UltraCUA: A Foundation Model for Computer Use Agents with Hybrid Action
Yuhao Yang, Zhen Yang, Zi-Yi Dou, Anh Nguyen, Keen You, Omar Attia, Andrew Szot, Michael Feng, Ram Ramrakhya, Alexander Toshev, Chao Huang, Yinfei Yang, Zhe Gan
2025-10-21
Summary
This paper introduces UltraCUA, a new type of AI agent designed to use computers more effectively by combining simple actions like clicking with more complex, behind-the-scenes commands usually only available to programmers.
What's the problem?
Current AI agents that try to use computers are limited to basic actions like clicking and typing. This is slow and prone to errors because if one click is off, the whole process fails.

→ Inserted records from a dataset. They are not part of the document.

crystal, symmetry, system, theory, remark, result
"TiB2 on Si(111), with segregated Pt", -, -, ML-r2SCAN with HSE06 band edges, this method failed a lab check, Schottky barrier height for electrons 0.58 eV
La3In2Al, P-3m1, -, ML-DFT-r2SCAN, -, K_0 51.1 GPa
MnGaAl14, P-3, "interchange of one Ga atom and one Mn atom, charge: 0", ML-DFT-r2SCAN, -, energy required to interchange two atoms on nearby lattice sites 0.73 eV
Hf2Fe6GeO15, Cmcm, -, ML-DFT-HSE06, -, optical dielectric constant 4.73
NaTaO3(120)–Sb(0001) interface, -, -, ML-r2SCAN+rVV10 with HSE06 band edges, -, Schottky barrier height for electrons 0.35 eV
CsSn2F6, C2, -, ML-DFT-r2SCAN, -, formation energy -2.63 eV per atom
Ti8Th2N(1 1 0) surface, C2/m, -, ML-DFT-r2SCAN, -, WF 3.27 eV
LiMn2VS4, Cc, 300 K, ML-r2SCAN+rVV10, -, monoisotopic lattice thermal conductivity 3.6 W m-1 K-1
Estimates, from a fitted model

# ML-estimated high-frequency dielectric constant; ML-estimated enthalpy of formation ΔH_f [eV/atom]; ML-estimated melting temperature T_m [K]; ML-estimated band gap [electronvolts]
Al2FeS4 = 5.9 -1.15 1500 1.93
Sn5Bi4Se11 = 24.5 -0.41 940 0.45
TlAlS2 = 6.0 -1.02 1100 2.74
Fe2Ce2O7 = 6.4 -2.82 1900 1.91
LiNbSnS5 = 7.8 -0.92 1100 1.39
Ti0.82Nb0.18O2 = 6.6 -3.19 2000 1.67
CoI3 = 6.2 -0.26 560 1.85
Ag0.9Li0.1Br = 4.38 -0.60 690 2.46
Sr2Mg2Fe12O22 = 4.83 -2.04 1600 1.98
RbTm2ScMo2O11 = 3.74 -2.95 1700 3.30
MgSnP2 = 7.9 -0.42 1200 1.92
Gd2HoCoO6 = 4.65 -3.23 2200 2.56
Ba0.75Sr0.25F2 = 2.13 -4.19 1600 10.29
Al2Si2O7 = 2.64 -3.27 1800 8.30
As1.95Ge0.05S3 = 6.9 -0.18 610 2.39
CsTlF4 = 2.29 -2.33 850 4.68
Zr0.94Ti0.06O2 = 4.90 -3.75 2500 4.56
TlAsH2O4 = 3.13 -1.18 610 4.15
R3m NSb = 11.2 0.19 1100 1.32
Ca2TiO4 = 4.36 -3.43 2100 3.87
Tb2YPO7 = 3.52 -3.65 2200 6.03
SrAs2S4 = 6.1 -0.81 880 2.32
Sc2Se3 = 8.1 -1.91 1800 1.52
KNbSiO5 = 3.50 -2.89 1600 3.92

Approximate values from a learned model for real and hypothetical materials (not calculations)

We ran ML-r²SCAN on Be₂N₃ (Cmme, No. 67) (remark: probably metallic, and in good metals electrons carry most of the heat) and found that its minimum phonon thermal conductivity is 3.01 W/(m K). We ran ML-r²SCAN on Hf₈Zr₇Si₈BiO₈ (R3̄, No. 148) (remark: probably metallic, and in good metals electrons carry most of the heat) and found that its minimum phonon thermal conductivity is 0.95 W/(m K). When V9Co10Mo (R3m) is calculated with ML-r²SCAN (remark: probably metallic, and in good metals electrons carry most of the heat), the minimum phonon thermal conductivity is 1.44 W/(m K). We ran ML-r2SCAN+U on Sr₃LaNi₂N₈ (Amm2, No. 38) (remark: probably metallic, and in good metals electrons carry most of the heat) and found that its minimum phonon thermal conductivity is 1.06 W/(m K). We ran ML-r²SCAN on Ta9V6Mo20As5 (P4/mmm) (remark: probably metallic, and in good metals electrons carry most of the heat) and found that its minimum phonon thermal conductivity is 1.02 W/(m K). We ran ML-r²SCAN on BaMg₅In₂ (Immm, No. 71) (remark: probably metallic, and in good metals electrons carry most of the heat) and found that its minimum phonon thermal conductivity is 0.558 W/(m K). We ran ML-r²SCAN on Ba₂Ni₃AuSn₄ (P4/nmm, No. 129) (remark: probably metallic, and in good metals electrons carry most of the heat) and found that its minimum phonon thermal conductivity is 0.503 W/(m K). When PrGa₃(BO₃)₄ (C2/c, No. 15) is calculated with ML-r²SCAN, the minimum phonon thermal conductivity is 1.79 W/(m K). When CaLu₂O₄ (Pna2₁, No. 33) is calculated with ML-r²SCAN, the minimum phonon thermal conductivity is 1.12 W/(m K). We ran ML-r²SCAN on Cu₆TiNbS₈ (F4̄3m, No. 216) (remark: probably metallic, and in good metals electrons carry most of the heat) and found that its minimum phonon thermal conductivity is 0.669 W/(m K). We ran ML-r²SCAN on Sc4MgAuIr2 (R-3m) (remark: probably metallic, and in good metals electrons carry most of the heat) and found that its minimum phonon thermal conductivity is 0.691 W/(m K). We ran ML-r²SCAN on Co3Al2Si (P-3m1) (remark: probably metallic, and in good metals electrons carry most of the heat) and found that its minimum phonon thermal conductivity is 1.82 W/(m K).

According to ML-r²SCAN with HSE06 band edges, a tungsten dopant on an oxygen site in BaGa(BO₃)F₂ (space group P6₃/m, no. 176) (remark: further charges may be stable) has a (0/-) thermodynamic transition level above the valence band edge of 5.25 eV.

According to ML-HSE06 hybrid DFT, Sn vacancy in Al2SnO5 (space group Cmcm) (remark: further charges may be stable) has a (0/-) thermodynamic transition level above the valence band edge of 2.08 eV.

According to ML-HSE06 hybrid DFT, a lithium dopant on a strontium site in tristrontium tellurate (space group P2₁/c, no. 14) (remark: further charges may be stable) has a (0/-) thermodynamic transition level above the valence band edge of 0.82 eV.

At the ML-HSE06 hybrid DFT level, a potassium dopant on a barium site in BaAs₂O₆ (space group C2/c, no. 15) (remark: further charges may be stable) shows a (0/-) thermodynamic transition level above the valence band edge of 0.69 eV.

At the ML-HSE06 hybrid DFT level, Mo on Mg's site in K2MgSn (space group P63/mmc) (remark: further charges may be stable) shows a (0/-) thermodynamic transition level above the valence band edge of 0.56 eV.

According to ML-HSE06 hybrid DFT, interstitial hydrogen in C₂₁H₃₆O₈ (space group P1, no. 1) (remark: further charges may be stable) has a (0/-) thermodynamic transition level above the valence band edge of 3.93 eV.

According to ML-DD-RSH-CAM, an indium dopant on a bismuth site in Sn₃BiPbAuS₆ (space group R3m, no. 160) (remark: further charges may be stable) has a (0/-) thermodynamic transition level above the valence band edge of 0.51 eV.

At the ML-HSE06 hybrid DFT level, a niobium dopant on a silicon site in Ga₄SiO₈ (space group C2/m, no. 12) (remark: further charges may be stable) shows a (0/-) thermodynamic transition level above the valence band edge of 4.51 eV.

At the ML-HSE06 hybrid DFT level, a phosphorus monovacancy in TiP₂TeSe₅ (space group Cc, no. 9) (remark: further charges may be stable) shows a (0/-) thermodynamic transition level above the valence band edge of 0.93 eV.

According to ML-r²SCAN with HSE06 band edges, an antimony dopant on a germanium site in Hf₂GeSiO₈ (space group I4̄m2, no. 119) (remark: further charges may be stable) has a (0/-) thermodynamic transition level above the valence band edge of 4.28 eV.

At the ML-r²SCAN with HSE06 band edges level, a nitrogen dopant on an oxygen site in BaMoO₃(SeO₃) (space group P2₁/c, no. 14) (remark: further charges may be stable) shows a (0/-) thermodynamic transition level above the valence band edge of 1.99 eV.

According to ML-HSE06 hybrid DFT, Mg on Ga's site in Ga2GeO5 (space group Cmcm) (remark: further charges may be stable) has a (0/-) thermodynamic transition level above the valence band edge of 0.82 eV.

Learned estimates of DFT results for materials that may not exist:

[ML-r2SCAN] SnCuZnGeO₆ (Imma): total (electronic + ionic) dielectric constant = 11.7
[ML-r2SCAN+rVV10 with HSE06 band edges] trigonal La₂O₃ (0001)/hexagonal GaN (10-10) heterojunction: hole barrier from La₂O₃ into GaN = -1.10 eV
[ML-r2SCAN] Ga₂PtMgBa (Imm2): average linear thermal expansion coefficient at 300 K = 15.7 ×10⁻⁶ K⁻¹
[ML-r2SCAN+rVV10 with HSE06 band edges] Bi₂Se₃ (0001)/LiAlGe (110) heterojunction: hole barrier from Bi₂Se₃ into LiAlGe = -1.05 eV
[ML-r2SCAN+rVV10] Ca₂Bi₂PtCu₇ (Pm): estimated Eg = 0.00 eV
[ML-r2SCAN with HSE06 band edges] ErH₂/InGaAs₂ (001) Schottky contact (remark: this method failed a lab check; 4f levels left out): n-type SBH = -0.35 eV
[ML-HSE06 with spin–orbit coupling] MgS₀.₈₇₅Se₀.₁₂₅/GaAs₀.₉₃₇₅Sb₀.₀₆₂₅ heterojunction, pseudomorphic on GaAs(001) (remark: this method failed a lab check): electron barrier from MgS₀.₈₇₅Se₀.₁₂₅ into GaAs₀.₉₃₇₅Sb₀.₀₆₂₅ = -0.53 eV
[ML-r2SCAN, quasi-harmonic to first order] Ti₂AsTe (P-6m2): r2SCAN-calculated average linear thermal expansivity at T = 300 K = 10.8 ×10⁻⁶ K⁻¹
[ML-r2SCAN] La₆Dy(100) surface (P4/mmm): surface energy = 0.79 J/m2
[ML-r2SCAN] LiV4Os5 (C2/m), (10-1) surface: surface energy = 3.14 J/m2
[ML-PBEsol+U] GaAsO3 (C2/c): total (electronic + ionic) dielectric constant = 10.3
[ML-r2SCAN] Sn₂PO₄Br (Ama2): hole effective mass = 0.74 m₀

Estimates, from a fitted model

Columns: ML-estimated Young's modulus [GPa]; ML-estimated volume per atom [Å³]
InCl3O9, 26.7 15.16
BaV2Cd2O8, 88 14.05
Ni2C, 189 9.23
Mn5Ru, 189 13.08
KCr2BO8, 33.3 14.68
Pt0.3Sn0.7, 92 22.1
Ta0.297Fe0.335Cu0.335Se0.033, 217 13.56
TeAg3, 48.9 20.7
Yb2SrGa2O7, 187 12.40
Mn0.21Ti2.914Al0.804Si0.072, 148 16.56
GdTl2, 61 26.5
Si3Ni5, 199 11.26
Pt0.2Rh0.8, 333 14.01
TiCrPt6, 295 14.71
V9Mn9Cu4, 175 12.98
Al0.15V2.85AuN, 220 12.56
HoSiSn, 113 22.2
GaSeF (Pmmn), 59 19.69
AlV2, 210 14.24
TiNiAs (F-43m), 190 13.81
TaTiV, 106 16.69
Bi13Pt4 (Pmn21), 52 27.8
Mn5Ga8, 124 14.80
Ag3Ge, 82 16.89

These agents can't take advantage of the powerful tools and commands that people use when they program, making them inefficient and unreliable for complex tasks.
What's the solution?
The researchers created UltraCUA, which can both click and type *and* use programmatic tools – essentially, it can give the computer instructions like a programmer would. They built this by automatically finding and adapting existing software tools, creating a huge set of practice tasks, and then training the AI using a combination of showing it examples and letting it learn through trial and error. This allows it to strategically choose between simple actions and more powerful commands.
Why it matters?
This work is important because it makes AI agents much better at using computers. UltraCUA is faster and more reliable than previous agents, and it can even handle tasks it wasn't specifically trained on. This could lead to AI assistants that can truly help people with complex computer tasks, automating things that are currently difficult or impossible for AI to do.
Abstract
Multimodal agents for computer use rely exclusively on primitive actions (click, type, scroll) that require accurate visual grounding and lengthy execution chains, leading to cascading failures and performance bottlenecks. While other agents leverage rich programmatic interfaces (APIs, MCP servers, tools), computer-use agents (CUAs) remain isolated from these capabilities. We present UltraCUA, a foundation model that bridges this gap through hybrid action -- seamlessly integrating GUI primitives with high-level programmatic tool calls. To achieve this, our approach comprises four key components: (1) an automated pipeline that scales programmatic tools from software documentation, open-source repositories, and code generation; (2) a synthetic data engine producing over 17,000 verifiable tasks spanning real-world computer-use scenarios; (3) a large-scale high-quality hybrid action trajectory collection with both low-level GUI actions and high-level programmatic tool calls; and (4) a two-stage training pipeline combining supervised fine-tuning with online reinforcement learning, enabling strategic alternation between low-level and high-level actions. Experiments with our 7B and 32B models demonstrate substantial improvements over state-of-the-art agents. On OSWorld, UltraCUA models achieve an average 22% relative improvement over base models, while being 11% faster in terms of steps. Out-of-domain evaluation on WindowsAgentArena shows our model reaches 21.7% success rate, outperforming baselines trained on Windows data. The hybrid action mechanism proves critical, reducing error propagation while maintaining execution efficiency.